Adam Falk became Vice Dean of Faculty at Johns Hopkins in 2002, and went on to become Dean of Faculty, then Dean of Arts and Sciences.
He had 46 published papers between 1990 and 2002, and 4 since then.
I wrote the following description of Adam Falk's work for EphBlog. Maybe Steve can expound more on his later work?
As a Harvard graduate student in theoretical physics, Adam Falk (with his advisor Howard Georgi) pioneered the field of Heavy Quark Effective Field Theory.
QCD, the theory of quark binding and strong nuclear interactions, is very complicated and messy for light quarks (like the ones inside protons and neutrons), but gets simpler for heavier quarks
like top, bottom, and charm. These heavy quarks were being produced and studied copiously in the 1980's and 90's, for example at the "B-factory" at SLAC (Stanford Linear Accelerator) where Falk worked from 1991 to 1993. The B-meson being studied there was sometimes described as a "bowling ball" (the heavy bottom quark) living in "light brown muck" (everything else), and its decay could be characterized as a conversion of the bowling ball from one type to another (bottom to charm).
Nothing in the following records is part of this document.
Relaxed surfaces of FeIr3 (I4/mmm)

Miller indices refer to the conventional cell with roughly a = 3.8 Å, c = 7.6 Å. A slab's termination, or an adsorbate's site, needn't be the most stable one. Unless it was free, the lattice is the bulk crystal's, which may come from another functional.

A (112) slab (5 Fe and 15 Ir atoms, net moment 18.2 μB), relaxed in r2SCAN:
20
Lattice="4.6541 0 0 0 5.3919 0 0 0 23.1103" pbc="T T F"
Fe 0.001 0 7.156
Ir 2.346 1.358 7.218
Ir 4.631 2.696 7.237
Ir 2.346 4.034 7.218
Fe 3.078 2.696 9.349
Ir 3.104 0 9.35
Ir 0.771 1.338 9.363
Ir 0.771 4.053 9.363
Fe 1.531 0 11.555
Ir 3.858 1.345 11.555
Ir 1.531 2.696 11.555
Ir 3.858 4.047 11.555
Ir 2.29 1.338 13.748
Ir 2.29 4.053 13.748
Ir 4.611 0 13.76
Fe 4.637 2.696 13.761
Ir 0.715 1.358 15.893
Ir 3.084 2.696 15.873
Ir 0.715 4.034 15.893
Fe 3.06 0 15.954

A (213) slab (16 Fe and 48 Ir atoms, net moment 59.1 μB), relaxed in r2SCAN:
64
Lattice="4.6541 0 0 -1.5307 16.7623 0 0 0 25.6303" pbc="T T F"
Fe 0.03 0.135 7.334
Ir 2.32 1.384 7.646
Ir -0.757 9.784 7.697
Ir -0.032 2.639 7.982
Ir 1.546 11.014 7.982
Ir 2.335 3.919 8.299
Ir -0.75 12.312 8.286
Fe -0.016 5.236 8.581
Fe 1.555 13.597 8.552
Ir -0.783 14.877 8.894
Ir 2.314 6.481 8.994
Ir 1.533 16.15 9.217
Ir -0.053 7.77 9.277
Ir 0.769 0.716 9.649
Ir 2.296 9.06 9.578
Fe 3.067 2.032 10.009
Fe -0.006 10.415 10.005
Ir 0.766 3.35 10.386
Ir 2.349 11.731 10.353
Ir 3.093 4.645 10.717
Ir 0.016 13.032 10.703
Ir 2.336 14.319 11.025
Ir 0.767 5.932 11.082
Fe 3.093 7.237 11.394
Fe 0.002 15.625 11.384
Ir 3.849 0.145 11.737
Ir 0.775 8.527 11.754
Ir 1.525 1.443 12.129
Ir 3.093 9.813 12.08
Ir 3.848 2.743 12.48
Ir 0.777 11.133 12.452
Fe 1.519 4.052 12.83
Fe 3.104 12.43 12.801
Ir 3.846 5.35 13.178
Ir 0.775 13.74 13.151
Ir 3.098 15.04 13.501
Ir 1.53 6.67 13.55
Ir 3.848 7.956 13.876
Ir 0.774 16.338 13.894
Fe -0.033 0.858 14.246
Fe 1.53 9.246 14.236
Ir -0.798 10.551 14.548
Ir 2.287 2.164 14.605
Ir -0.047 3.451 14.927
Ir 1.53 11.838 14.914
Ir -0.797 13.133 15.244
Ir 2.274 4.752 15.277
Fe -0.025 6.068 15.625
Fe 1.556 14.45 15.622
Ir -0.8 15.767 15.981
Ir 2.327 7.423 16.053
Ir 3.09 0.333 16.413
Ir 0.022 8.713 16.354
Ir 2.309 10.002 16.636
Ir 0.752 1.606 16.736
Fe -0.015 11.247 17.049
Fe 3.068 2.886 17.078
Ir 0.719 4.171 17.345
Ir 2.288 12.563 17.331
Ir 3.077 5.469 17.649
Ir 0.001 13.844 17.649
Ir 0.726 6.699 17.933
Ir 2.303 15.099 17.984
Fe -0.061 16.348 18.297

A (111) slab (18 Fe and 54 Ir atoms, net moment 66.6 μB), relaxed in r2SCAN:
72
Lattice="5.3919 0 0 0 16.1042 0 0 0 25.7516" pbc="T T F"
Ir 1.346 5.709 7.28
Ir 4.046 5.709 7.28
Fe 2.696 3.537 7.803
Ir 0 3.538 7.915
Fe 0 11.532 7.885
Ir 2.696 11.533 7.997
Ir 1.334 1.361 8.487
Ir 4.058 1.361 8.487
Ir 1.347 9.394 8.503
Ir 4.045 9.394 8.503
Ir 2.696 7.137 9.045
Fe 0 7.185 8.98
Fe 2.696 15.219 9.036
Ir 0 15.206 9.151
Ir 1.335 13.023 9.599
Ir 4.057 13.023 9.599
Ir 1.356 4.913 9.733
Ir 4.035 4.913 9.733
Ir 2.696 2.674 10.346
Ir 0 10.72 10.341
Fe 0 2.648 10.362
Fe 2.696 10.686 10.368
Ir 1.362 0.435 10.968
Ir 4.03 0.435 10.968
Ir 1.35 8.452 11.007
Ir 4.042 8.452 11.007
Ir 0 6.226 11.627
Fe 2.696 6.235 11.604
Fe 0 14.287 11.595
Ir 2.696 14.289 11.599
Ir 1.345 12.069 12.216
Ir 4.047 12.069 12.216
Ir 1.349 4.004 12.257
Ir 4.043 4.004 12.257
Ir 0 1.769 12.876
Fe 2.696 1.769 12.876
Fe 0 9.822 12.876
Ir 2.696 9.822 12.876
Ir 1.345 7.574 13.536
Ir 4.047 7.574 13.536
Ir 1.349 15.639 13.494
Ir 4.043 15.639 13.494
Ir 0 13.417 14.125
Fe 2.696 13.408 14.147
Fe 0 5.356 14.156
Ir 2.696 5.354 14.152
Ir 1.35 11.191 14.744
Ir 4.042 11.191 14.744
Ir 1.362 3.104 14.783
Ir 4.03 3.104 14.783
Fe 0 0.891 15.39
Ir 2.696 0.865 15.405
Ir 0 8.923 15.41
Fe 2.696 8.957 15.384
Ir 1.356 14.73 16.018
Ir 4.035 14.73 16.018
Ir 1.335 6.62 16.153
Ir 4.057 6.62 16.153
Ir 0 4.437 16.601
Fe 2.696 4.424 16.716
Ir 2.696 12.506 16.706
Fe 0 12.458 16.771
Ir 1.347 10.249 17.248
Ir 4.045 10.249 17.248
Ir 1.334 2.178 17.264
Ir 4.058 2.178 17.264
Ir 0 0 17.836
Ir 2.696 8.11 17.755
Fe 2.696 0.002 17.949
Fe 0 8.111 17.867
Ir 1.346 13.934 18.471
Ir 4.046 13.934 18.471

A (110) slab (8 Fe and 24 Ir atoms, net moment 29.9 μB), relaxed in r2SCAN:
32
Lattice="5.3919 0 0 0 7.5874 0 0 0 25.1039" pbc="T T F"
Ir 1.348 5.691 7.346
Ir 4.044 5.691 7.346
Fe 0 0.005 8.515
Fe 2.696 3.789 8.515
Ir 0 3.823 8.627
Ir 2.696 7.558 8.627
Ir 1.348 1.897 9.752
Ir 4.044 1.897 9.752
Ir 1.348 5.691 9.92
Ir 4.044 5.691 9.92
Ir 0 0.01 11.222
Fe 2.696 0.009 11.225
Fe 0 3.784 11.225
Ir 2.696 3.784 11.222
Ir 1.348 1.897 12.514
Ir 4.044 1.897 12.514
Ir 1.348 5.691 12.59
Ir 4.044 5.691 12.59
Ir 0 3.803 13.882
Fe 2.696 3.803 13.879
Fe 0 7.578 13.879
Ir 2.696 7.578 13.882
Ir 1.348 1.897 15.184
Ir 4.044 1.897 15.184
Ir 1.348 5.691 15.351
Ir 4.044 5.691 15.351
Ir 0 0.029 16.477
Ir 2.696 3.764 16.477
Fe 0 3.798 16.588
Fe 2.696 7.583 16.588
Ir 1.348 1.897 17.758
Ir 4.044 1.897 17.758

Falk and his collaborators formalized the infinite-mass limit and quantified the corrections to it for quarks that are heavy but not infinitely so. "Heavy Meson Form-Factors from QCD" by Falk, Georgi, Grinstein, and Wise, published in Nuclear Physics B (1990), has been cited by over 500 other published papers.
I wrote a few Heavy Quark papers in the 90's. It was a great and unusual opportunity for a postdoc to just "turn the crank" on this new effective theory and make solid and meaningful predictions for real experiments. Falk and his collaborators invented that crank.
Falk did postdoctoral research at SLAC and UCSD, then joined the faculty at Johns Hopkins in 1994. He has continued to do groundbreaking work in theoretical physics, while also serving as the Dean of Faculty and Dean of Arts and Sciences.
DB, that is a nice summary of Adam's research. I heard about 5 years ago that he had lost motivation for research but was passionate about taking a leadership role in higher education.
I think it's great to have someone as talented as Adam leading an important institution like Williams.
Can you or any of your physicist readers give us a sense of how the quality of Falk's work compares to that of his peers? For example, he received tenure at Hopkins. Was that a sure thing, given his research, or a close case? Do you think that other more elite universities thought about trying to hire them away? Would his publications have given him a shot at tenure at a top 5 school, and so on?